Adler supported all of this. He saw himself as a co-manager, working as an equal partner with the company management. And like all managers, he believed he should receive an appropriate salary.

The salary of a member of the works council is supposed to be based on that of his or her colleagues on the job where he or she originally worked. Adler, a television technician by trade, is surely the only member of his profession who receives an annual salary of €360,000.

Adler’s salary came to light only because of his greed. He is 64 and due to retire next year. Although his term as works council chairman also expires next year, Adler wants to remain on Siemens’s payroll after he has reached retirement age. Recently, he sought a further promotion to increase his income and pension even more.

When labour director Brigitte Ederer opposed the continued employment of Adler, he mobilised his base of support. He ensured that the board of directors in September removed Ederer, a former leader of the Austrian Social Democrats, from her post. There was delight among the workers’ representatives, the Süddeutsche Zeitung reported. In a circular letter from the works council chairman, Adler wrote that there had been “sharp conflicts” and a “fundamental difference of opinion on how operational consensus should work in practice.”

Adler is not the only central works council chairman who is paid handsomely by his firm. Works council chairmen at other major concerns, such as Wolfgang Schäfer-Klug (Opel), Erich Klemm (Daimler), Bernd Osterloh (VW), Manfred Schoch (BMW), Wilhelm Segerath (ThyssenKrupp) and Monika Brandl (Telekom) receive comparable salaries.

The additional donations that go to the works council as a “thank you” are not counted in this. The most infamous of these are the benefits that Volkswagen paid to its works council until several years ago. VW’s head of human resources, Peter Hartz, who developed the anti-welfare Hartz reforms, gave works council chairman Klaus Volkert and his colleagues bonuses, tailored suits and mobile telephones, and paid for visits to brothels. The bonuses for Volkert alone ran into millions. Volkert was sent to prison, while Hartz retired.

Most members of works councils have received “overtime rates” for years without any objections. Under Klaus Franz, who was the works council chairman at Opel for many years, all works council members received lump-sum payments of up to €1,300 per month.

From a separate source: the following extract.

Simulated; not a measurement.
{"formula": "C7H8BBrO3", "space_group": "P-1", "property": "refractive index and optical absorption", "method": {"name": "r²SCAN+rVV10 by independent particles, moved to HSE06's gap, without excitons, local fields, phonons or spin–orbit coupling", "program": "dft", "known_error": "In our tests on three crystals of molecules or rare-gas atoms the refractive index was 6 to 9% too high, partly because their relaxed cells are denser than the measured ones."}, "notes": ["Local fields, which are strong in a molecule or a molecular ion, would lower the index most along its bonds, and can halve the birefringence, though they hardly changed a carbonate's.", "The onsets rest on HSE06's gap, which is too narrow in such crystals, and leave out excitons, which lower a real edge and so take back much of that error, or reverse it. In our two tests, that gap lay 0.3 and 0.4 eV above the measured edge of absorption.", "Coordinates of k are in the reciprocal axes of the conventional cell.", "The remaining notes are on the crystal's structure and ground state.", "In a crystal of molecules, the gap in r²SCAN+rVV10 was typically 35 to 45% narrower than by G₀W₀ in our tests."], "values": {"refractive_index_at_long_wavelengths": 1.74, "electronic_permittivity": 3.03, "refractive_index_at_589_nm": 1.78, "refractive_index_at_589_nm_by_polarisation": {"at 31° from b": 1.52, "at 32° from a": 1.84, "at 44° from c": 1.96}, "birefringence_at_long_wavelengths": 0.393, "birefringence_at_589_nm": 0.437, "abbe_number": 23, "onset_of_direct_absorption_at_1_per_μm_eV": 4.32, "onset_above_band_gap_eV": 0.08, "onset_of_direct_absorption_at_10_per_μm_eV": 4.41, "direct_absorption_at_589_nm_per_μm": 0, "efficiency_of_an_ideal_solar_cell_0.5_μm_thick_by_direct_absorption_percent": 0.0}, "structure": {"cell": {"a": 7.395, "b": 7.8, "c": 8.143, "alpha": 69.29, "beta": 70.87, "gamma": 87.76}, "sites": [["C", "2i", 0.0064, 0.2521, 0.321], ["C", "2i", 0.0578, 0.7446, 0.3716], ["C", "2i", 0.067, 0.2203, 0.4753], ["C", "2i", 0.0658, 0.2206, 0.0263], ["C", "2i", 0.1727, 0.6853, 0.6786], ["C", "2i", 0.2349, 0.681, 0.3723], ["C", "2i", 0.2937, 0.6514, 0.5242], ["H", "2i", 0.0139, 0.7693, 0.2515], ["H", "2i", 0.0617, 0.8756, 0.9191], ["H", "2i", 0.0332, 0.3595, 0.9552], ["H", "2i", 0.1836, 0.181, 0.929], ["H", "2i", 0.2229, 0.6662, 0.7943], ["H", "2i", 0.343, 0.1291, 0.2391], ["H", "2i", 0.4343, 0.6076, 0.523], ["H", "2i", 0.4168, 0.0401, 0.6492], ["B", "2i", 0.2617, 0.1398, 0.487], ["O", "2i", 0.1314, 0.2157, 0.1744], ["O", "2i", 0.3008, 0.105, 0.6469], ["O", "2i", 0.3924, 0.1024, 0.3416], ["Br", "2i", 0.4024, 0.6384, 0.158]], "relaxed_in": "r²SCAN+rVV10", "starting_structure": "a measured one from the Crystallography Open Database"}, "ground_state": {"method": "r²SCAN+rVV10", "program": "dft", "energy_above_hull_meV_per_atom": 222, "magnetic_order": "none"}, "notes_on_the_results": {"notes": ["Every transition is moved up by 0.80 eV, which makes the least direct gap 4.27 eV, as in HSE06. The band gap in HSE06 is 4.24 eV, and without phonons nothing is absorbed between the two.", "The transition across r²SCAN+rVV10's least direct gap, at the zone-boundary point k = (0, 0.5, 0.5), is forbidden or nearly so: its Kane energy 2|p|²/m is under 0.01 eV. The first transition at that point whose mean Kane energy is 1 eV or more lies 0.29 eV higher.", "Some polarisation reaches 1 per μm at 4.30 eV, and at 4.54 eV all of them do, a spread of 0.24 eV. The first polarisation lies at 12° from c and the last at 54° from a, 78° apart.", "Up to 11 eV, the mean ε₂, smoothed by 0.1 eV, has 6 peaks, of which the lowest in energy and the most prominent are 2.5 at 4.6 eV, 6.2 at 5.6 eV, 2.3 at 6.6 eV and 2.4 at 8.7 eV.", "The remaining notes are on the crystal's structure and ground state.", "Its volume ends 6% smaller than in the measured structure from which it began. The calculation leaves out thermal and zero-point expansion."]}, "run_times": {"this_property": ["HSE06 single point with band energies (40 atoms, 12 k-points, bands at 4 k-points): 20 s on 16 vCPUs (AMD EPYC).", "r²SCAN+rVV10 single point with independent-particle optics (40 atoms, 45 k-points, 163 bands, k·p interpolation between the k-points): 26 s on 16 vCPUs (AMD EPYC).", "r²SCAN+rVV10 single point with independent-particle optics (40 atoms, 45 k-points, 1 k-point for the optics, 57 empty bands): 25 s on 16 vCPUs (AMD EPYC).", "Together these used 19 vCPU-minutes."]}}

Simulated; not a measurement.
{"formula": "Rb2HgCl4", "space_group": "P2_1/m", "property": "relaxed structure and formation energy", "method": {"name": "r²SCAN+rVV10", "program": "dft"}, "notes": ["A learned potential took the relaxation's first steps, and DFT finished it. No distortion of lower symmetry was looked for, except any that an order of spins or orbitals brings, so the crystal may be unstable against one.", "The values with spin–orbit coupling rest on a further run, with no atom moved. All the others leave it out.", "The hull is built from a list of measured and predicted phases of these elements, in the same method. Most of those were relaxed by a learned potential and then loosely by DFT, which in a few left the potential's cell as it was.", "A label such as Rb1 counts that element's sites, in the structure's order.", "The formation energy is relative to bcc Rb, solid Hg and Cl₂ molecules.", "The gap of a halide in r²SCAN+rVV10 is typically 25 to 35% too narrow, by our tests."], "structure": {"cell": {"a": 7.32, "b": 7.103, "c": 9.1, "beta": 109.12}, "sites": [["Rb", "2e", 0.2132, 0.25, 0.0541], ["Rb", "2e", 0.2639, 0.25, 0.5671], ["Hg", "2e", 0.7642, 0.25, 0.2014], ["Cl", "2e", 0.5756, 0.25, 0.3819], ["Cl", "2e", 0.5837, 0.25, 0.9165], ["Cl", "4f", -0.0115, 0.0113, 0.7363]], "relaxed_in": "r²SCAN+rVV10", "before_relaxation": {"source": "a calculated one from the Open Quantum Materials Database", "space_group": "P2_1/m", "cell": {"a": 7.651, "b": 7.371, "c": 9.169, "beta": 108.24}, "sites": [["Rb", "2e", 0.2121, 0.25, 0.0556], ["Rb", "2e", 0.2587, 0.25, 0.5622], ["Hg", "2e", 0.7546, 0.25, 0.1947], ["Cl", "2e", 0.5657, 0.25, 0.3741], ["Cl", "2e", 0.569, 0.25, 0.9153], ["Cl", "4f", 0.0074, 0.0054, 0.7427]]}}, "values": {"formation_energy_eV_per_atom": -1.675, "energy_above_hull_meV_per_atom": 37, "cohesive_energy_eV_per_atom": 2.77, "band_gap_eV": 3.19, "gap_is_direct": true, "least_direct_gap_eV": 3.19, "density_g_per_cm3": 3.81, "volume_Å3_per_atom": 31.94, "magnetic_order": "none", "formation_energy_with_spin_orbit_eV_per_atom": -1.675, "band_gap_with_spin_orbit_eV": 3.18, "least_direct_gap_with_spin_orbit_eV": 3.18, "dimensions_of_bonding": 3, "is_polar": false, "nearest_neighbours_Å": {"Hg–Cl": 2.47, "Rb–Cl": 3.25}, "neighbours": {"Rb1": "8 Cl (6 at 3.28 to 3.34 and 2 at 3.83 Å) and 1 Hg at 3.81 Å [1 more Cl at 4.36 Å]", "Rb2": "8 Cl at 3.25 to 3.72 Å", "Hg": "4 Cl (1 at 2.47, 1 at 2.49 and 2 at 2.52 Å) [HgCl₄ tetrahedron, angles 95 to 118°]", "Cl1": "1 Hg at 2.47 Å and 4 Rb (1 at 3.25, 1 at 3.28 and 2 at 3.72 Å)", "Cl2": "1 Hg at 2.49 Å and 4 Rb (1 at 3.27, 1 at 3.34 and 2 at 3.83 Å)", "Cl3": "1 Hg at 2.52 Å and 4 Rb at 3.29 to 3.37 Å"}, "lowest_mixture_of_other_formulas": [{"formula": "Rb4HgCl6", "space_group": "R-3c", "share_of_atoms": 0.524, "formation_energy_eV_per_atom": -1.927, "structure_is_by_analogy": true}, {"formula": "RbHgCl3", "space_group": "Pnma", "share_of_atoms": 0.476, "formation_energy_eV_per_atom": -1.474, "structure_is_by_analogy": true}], "energy_above_that_mixture_meV_per_atom": 37}, "notes_on_the_results": {"notes": ["Another structure of this formula, one built by analogy with a form of K₂HgCl₄, in space group Pbam, lies 12 meV per atom below the crystal. That structure has a formation energy of −1.687 eV per atom and 30.8 Å³ per atom, and is listed with 14 atoms in its primitive cell. On its own mesh of k-points, that structure's gap is 2.9 eV in r²SCAN+rVV10.", "No moments survive from a start with parallel spins.", "The band gap is direct, at Γ."], "on_the_method": {"known_error": "On compounds with a large volume per atom in our tests, it missed measured formation enthalpies by 0.06 eV per atom and volumes by 1.7% on average. Its competing phases and elements may have used any of our builds. Put on one zero, their energies agreed within 0.13 meV per atom in nine of ten, but about one magnetic run in fifty ended in another state."}}, "run_times": {"relaxation_and_ground_state": ["The learned potential PET-MAD, first guess at the structure, which DFT may not use (14 atoms): 14 s on 4 vCPUs (AMD EPYC).", "r²SCAN+rVV10 single point, 2 runs (14 atoms): 11 s (18 k-points) and 21 s (24 k-points, spin-polarised) on 4 vCPUs (Intel Xeon).", "r²SCAN+rVV10 single point (14 atoms, 100 k-points): 9 s on 16 vCPUs (Intel Xeon).", "r²SCAN+rVV10 relaxation (14 atoms, 24 k-points, 6 steps): 13 s on 16 vCPUs (Intel Xeon).", "r²SCAN+rVV10 single point with band energies, 2 runs (14 atoms, 24 k-points): 10 s (bands at 20 k-points) and 12 s (bands at 75 k-points) on 16 vCPUs (Intel Xeon).", "r²SCAN+rVV10+SOC single point with band energies (14 atoms, 18 k-points, bands at 13 k-points): 28 s on 16 vCPUs (Intel Xeon).", "Together these used 22 vCPU-minutes."]}}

The money was supposedly payment for additional hours worked.

Although the state prosecutor launched an investigation, the proceedings against Franz and two Opel managers were halted. Breaches of paragraph 119 of the works council law can be pursued and punished only on the application of those affected. Neither Opel nor the works council nor the IG Metall union wished to make such an application.

The union officials are fighting tooth and nail to ensure that their incestuous ties with major concerns are not made public. When Siemens intended to publish its business report two years ago detailing the salaries of members of the works council who also sit on the board of directors, the deputy chair of the board, Berthold Huber, intervened immediately. Huber would not have been affected, as he is not on the works council. He is the chairman of IG Metall, for which he is paid more than €260,000. But for him it was a matter of principle.

Huber prevailed against Gerhard Cromme, who was chief executive of Siemens at the time. Siemens was merely seeking to comply with EU regulations, which require firms to make salaries public. But, like many other firms, Siemens ignored this.

As a result, the public rarely finds out about the real financial relations between the trade unions and companies, and when they do, it is usually because some of their representatives feel short-changed, like Lothar Adler. But as with all trade union officials, Adler thinks it “completely normal” that he acts as a co-manager on behalf of the company against the workers, and that he is paid handsomely for doing so. As he said to the DPA news agency, “I have a good conscience on this issue.”